Monday, July 25, 2011


I woke up one morning at 7am, saw this beautiful sky,
snapped a pic, felt the surprisingly cool air
in my fingertips, and passed
back out.
Good morning!
I just have to say -- I have a newfound respect for the English language. I'm discovering how powerful of a tool it truly is in this world. Studying a foreign language, alone, will make you look at your own language differently. I know when I was learning Japanese -- struggling through the honorific and humble forms -- I began to appreciate the fact that I, an individual with the language proficiency of a 4-year-old Japanese child, did, in fact, have one language already mastered (it gave me some piece of mind, anyway). I found myself dissecting the English language, analyzing the parts of speech -- all the while awed by the fact that these particles, verb tenses, and certain word forms that followed no rhyme or reason came so naturally, like a sort of muscle memory. 

My mentor teacher took us to this beautiful "beach."
But I guess my true appreciation for English came after living here in Korea. In these six months, I've observed a handful of situations that I find, in and of themselves, remarkable: a traveling Japanese woman asking a Korean security guard for directions in English. That was a huge thing for me. Alex and I perked our ears when we heard the two speaking in English. When she started walking away, we closely followed and threw some Japanese her way. She picked it up, and our speculation proved true. It's crazy to think that, though the two countries are virtually side-by-side, this woman knew she had a better chance of speaking to someone in English than Japanese. 

Blown away. I sure was.

Anna and I definitely went swimming.
Alex and I also recently booked tickets to Thailand. We had tried emailing a hostel to book reservations, but they weren't responding, so we called the tiny place through Skype -- and, yes, we used English. As broken as her phrases were, she knew enough to hold a decent conversation. 

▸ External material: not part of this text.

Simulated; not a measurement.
{"formula": "Y10Bi3Te3", "space_group": "P-62m", "property": "orbital make-up of the electronic states", "method": {"name": "r²SCAN+rVV10, with Löwdin's projections of the states", "program": "our DFT code", "known_error": "In our tests on 61 crystals, our DFT code and VASP agreed within 0.05 eV on a centre and 1 point on a share nine times in ten, but another choice of orbitals often changes a share by 10 to 60% of itself, and typically moves a centre by 0.1 eV, or by 0.3 for an early metal's d and 0.7 for a metal's p."}, "notes": ["Our DFT code projects the states on free atoms' orbitals, made orthogonal by Löwdin's method, and our own script averages over energy, so counts and shares are approximate.", "A shell's centre is the mean energy of the middle 80% of its filled states, over all its element's atoms, and its marks are the means around their 10% and 90% points. Its count includes its share of the bonds, so a formally empty shell has one too.", "Energies are from the Fermi level, and states are counted down to −17 eV. A shell may have gaps between its marks, so its centre is a mean and needn't be a level. Weight in a distant band can pull a mark far out, and the centre too.", "Densities of states are of both spins, and are converged to about 5%, except beside narrow peaks and in dips. Those at the Fermi level are averaged over about 0.1 eV, so beside a steep edge they take in its tail.", "The rest of the states lies in shells that aren't named, such as most elements' outer s, or in no orbital, as between the atoms. Most metals' empty p shells aren't projected on, so their neighbours' counts and shares take in part of that weight.", "The d shell of Y is wide enough to take in part of the neighbours' states, so its weight in the filled states and at the Fermi level can be too high.", "These states are calculated without spin–orbit coupling, which would split Bi 6p and Te 5p."], "caution": "The crystal's structure or ground state is in some doubt; see the notes after the results.", "structure": {"cell": {"a": 9.078, "c": 6.24}, "sites": [["Y", "3f", 0.2511, 0, 0], ["Y", "3g", 0.7481, 0, 0.5], ["Y", "4h", "1/3", "2/3", 0.2522], ["Bi", "3f", 0.6128, 0, 0], ["Te", "3g", 0.3835, 0, 0.5]], "relaxed_in": "r²SCAN+rVV10", "starting_structure": "a calculated one from the Alexandria database"}, "values": {"filled_shells": {"Y 4d": {"electrons_per_atom": 2.3, "centre_eV": -1.96, "lower_mark_eV": -6.9, "upper_mark_eV": -0.3}, "Bi 6s": {"electrons_per_atom": 1.5, "centre_eV": -11.65, "lower_mark_eV": -11.9, "upper_mark_eV": -10.9}, "Bi 6p": {"electrons_per_atom": 3.7, "centre_eV": -3.21, "lower_mark_eV": -5.1, "upper_mark_eV": -2.3}, "Te 5s": {"electrons_per_atom": 1.6, "centre_eV": -12.84, "lower_mark_eV": -13.1, "upper_mark_eV": -11.6}, "Te 5p": {"electrons_per_atom": 4.3, "centre_eV": -4.65, "lower_mark_eV": -5.5, "upper_mark_eV": -2.9}}, "states_at_the_fermi_level_per_eV_per_atom": 0.46, "mean_states_per_eV_per_atom_in_ranges_from_the_fermi_level": {"−1.5 to 0 eV": 0.62, "−0.3 to 0 eV": 0.61, "0 to 0.3 eV": 0.39, "0 to 1.5 eV": 0.77}, "shares_at_the_fermi_level_percent": {"Y 4d": 85, "Bi 6p": 3, "Te 5p": 2, "the rest": 9}, "states_at_the_fermi_level_per_eV_per_atom_of_its_element": {"Y 4d": 0.62, "Bi 6s": 0.004, "Bi 6p": 0.071, "Te 5s": 0.005, "Te 5p": 0.061}}, "ground_state": {"method": "r²SCAN+rVV10", "program": "our DFT code", "energy_above_hull_meV_per_atom": 45, "magnetic_order": "antiferromagnetic"}, "notes_on_the_results": {"notes": ["Within 1.5 eV of the Fermi level the density of states, per eV and atom and averaged over about 0.1 eV, is highest (1.26) at +0.75 eV. It stays above half of that from +0.43 to +1.18 eV. Within 1.5 eV of the Fermi level it is lowest (0.044) at the lower end of that range.", "The remaining notes are on the crystal's structure and ground state.", "DFT often gives a metal weak moments that the real one lacks, so this one's may not be real."]}, "run_times": {"this_property": ["Our DFT code, r²SCAN+rVV10 single point with density of states (32 atoms, 75 k-points, 486-point k-mesh for the density of states, spin-polarised): 5.4 min on 16 vCPUs (AMD EPYC)."]}}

I guess I just feel really lucky that English is my native language. I mean, as unfair to non-speakers as it may be, speaking English honestly opens so many doors to seeing the world.

What a glorious sight! 

In other news, English camp is over as of last Friday (*sigh of relief*). I'm moving into my new apartment in Andong tomorrow (Yes, I'm moving! Hooray! Guess I've got a lot of catching up and explaining to do...). I've got two more days of "regular" school and then I'm jetting off to Tei-guk -- also known as Thailand.. So, all-around, good things are happening right now. I'm really just so excited for Thai food! I think that's honestly what I'm most excited about. I just miss it. And the variety of food in America, in general. Korean food is pretty decent, but it can get old. Thai food, on the other hand, can't. It just can't. I already booked a spot in a Thai cooking class in Krabi for next Wednesday. I don't even cook. But that's how excited I am for it. Everything else is up in the air and open for debate and that's okay.

Mentor teacher's son, JuYeong, playing
next to our picnic blanket :)
We'll be going to Krabi first. One of our friends who has been to Thailand told us that they stayed in Phuket (the coastal hotspot), as well as Krabi (the lesser-known little brother) -- and loved Krabi so much more! It's apparently not as tourist-y as Phuket, nor as crowded, yet just as beautiful. And, as he said (well, technically, as Alex relayed the message to me), "You won't have vendors coming up to you on the beach, constantly trying to sell you crap," as they evidently do in Phuket. So Krabi it is! We're then staying with our friend, Ning, in Bangkok for the rest of the time. She went to college with us but is from Thailand. She's so kind for letting us stay with her family; even more hospitable, though, is that she's basically planning the second half of our stay, since she's got the local lowdown. So I'm expecting to have lots of great posts in the coming weeks full of little Thailand treasures and haunts off the beaten path. Get excited!